**What is being asked**.
An exact copy of the listing is what the response must contain.
Top of Input data
DFT results

PBE gives ferrite (iron) a c$_{12}$ of 154.7 GPa, a c$_{44}$ of 104.8 GPa, a maximum local spin moment of 2.234 μB, a Poisson's ratio from the Hill-averaged bulk and shear moduli of 0.310, a longitudinal sound velocity v$_{l}$ (polycrystalline) of 6.204 km s⁻¹ and a polycrystalline transverse sound velocity of 3.256 km s⁻¹. Experiment gives it a C12 of 135.44 GPa (α, single crystal, 300 K, adiabatic), a C44 of 117 GPa (bcc), an ordered moment of 2.18 μB (for Fe, net of 3d and 4s parts, neutron diffraction), a Poisson's ratio of 0.29 (α, 298 K), a longitudinal speed of sound of 5950 m/s (293 K) and a transverse speed of sound of 3.24 km/s (polycrystal, 295 K).
r2SCAN gives face-centered cubic nickel a c$_{12}$ of 171.6 GPa, a c$_{44}$ of 142.5 GPa, a maximum local spin moment of 0.751 μB, a Poisson's ratio from the Hill-averaged bulk and shear moduli of 0.291, a longitudinal sound velocity v$_{l}$ (polycrystalline) of 6.197 km s⁻¹ and a polycrystalline transverse sound velocity of 3.365 km s⁻¹. Experiment gives Ni (Fm-3m) a C12 of 151 GPa, a C44 of 124.2 GPa (single crystal, 300 K), an ordered moment of 0.6 μB (fcc, for Ni, 0 K, neutron diffraction), a Poisson's ratio of 0.31 (fcc, 298 K), a longitudinal speed of sound of 5.63 km/s (polycrystal, 293 K) and a transverse speed of sound of 2.96 km/s (293 K, isotropic solid).
PBE predicts that Co (Fm-3m) has a c$_{12}$ of 171.2 GPa, a c$_{44}$ of 143.3 GPa, a maximum local spin moment of 1.626 μB, a Poisson's ratio from the Hill-averaged bulk and shear moduli of 0.295, a longitudinal sound velocity v$_{l}$ (polycrystalline) of 6.166 km s⁻¹ and a polycrystalline transverse sound velocity of 3.325 km s⁻¹. Experiment gives it a C12 of 160 GPa (298 K), a C44 of 92 GPa (298 K) and a Poisson's ratio of 0.337 (β (fcc), 298 K). Experiment gives Co (P63/mmc) a longitudinal speed of sound of 5.827 km/s (298 K). Experiment gives Co (cubic close-packed (fcc), nanocrystalline, Fm-3m) an ordered moment of 1.8 μB (film, 21.6 nm, for Co, 300 K, SQUID magnetometry). Experiment gives Co (hcp, P63/mmc) a transverse speed of sound of 3037 m/s, or 3.037 km/s (polycrystal).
Bottom of Input data
**Solution to this problem**.
DFT results

PBE gives ferrite (iron) a c$_{12}$ of 154.7 GPa, a c$_{44}$ of 104.8 GPa, a maximum local spin moment of 2.234 μB, a Poisson's ratio from the Hill-averaged bulk and shear moduli of 0.310, a longitudinal sound velocity v$_{l}$ (polycrystalline) of 6.204 km s⁻¹ and a polycrystalline transverse sound velocity of 3.256 km s⁻¹. Experiment gives it a C12 of 135.44 GPa (α, single crystal, 300 K, adiabatic), a C44 of 117 GPa (bcc), an ordered moment of 2.18 μB (for Fe, net of 3d and 4s parts, neutron diffraction), a Poisson's ratio of 0.29 (α, 298 K), a longitudinal speed of sound of 5950 m/s (293 K) and a transverse speed of sound of 3.24 km/s (polycrystal, 295 K).
r2SCAN gives face-centered cubic nickel a c$_{12}$ of 171.6 GPa, a c$_{44}$ of 142.5 GPa, a maximum local spin moment of 0.751 μB, a Poisson's ratio from the Hill-averaged bulk and shear moduli of 0.291, a longitudinal sound velocity v$_{l}$ (polycrystalline) of 6.197 km s⁻¹ and a polycrystalline transverse sound velocity of 3.365 km s⁻¹. Experiment gives Ni (Fm-3m) a C12 of 151 GPa, a C44 of 124.2 GPa (single crystal, 300 K), an ordered moment of 0.6 μB (fcc, for Ni, 0 K, neutron diffraction), a Poisson's ratio of 0.31 (fcc, 298 K), a longitudinal speed of sound of 5.63 km/s (polycrystal, 293 K) and a transverse speed of sound of 2.96 km/s (293 K, isotropic solid).
PBE predicts that Co (Fm-3m) has a c$_{12}$ of 171.2 GPa, a c$_{44}$ of 143.3 GPa, a maximum local spin moment of 1.626 μB, a Poisson's ratio from the Hill-averaged bulk and shear moduli of 0.295, a longitudinal sound velocity v$_{l}$ (polycrystalline) of 6.166 km s⁻¹ and a polycrystalline transverse sound velocity of 3.325 km s⁻¹. Experiment gives it a C12 of 160 GPa (298 K), a C44 of 92 GPa (298 K) and a Poisson's ratio of 0.337 (β (fcc), 298 K). Experiment gives Co (P63/mmc) a longitudinal speed of sound of 5.827 km/s (298 K). Experiment gives Co (cubic close-packed (fcc), nanocrystalline, Fm-3m) an ordered moment of 1.8 μB (film, 21.6 nm, for Co, 300 K, SQUID magnetometry). Experiment gives Co (hcp, P63/mmc) a transverse speed of sound of 3037 m/s, or 3.037 km/s (polycrystal).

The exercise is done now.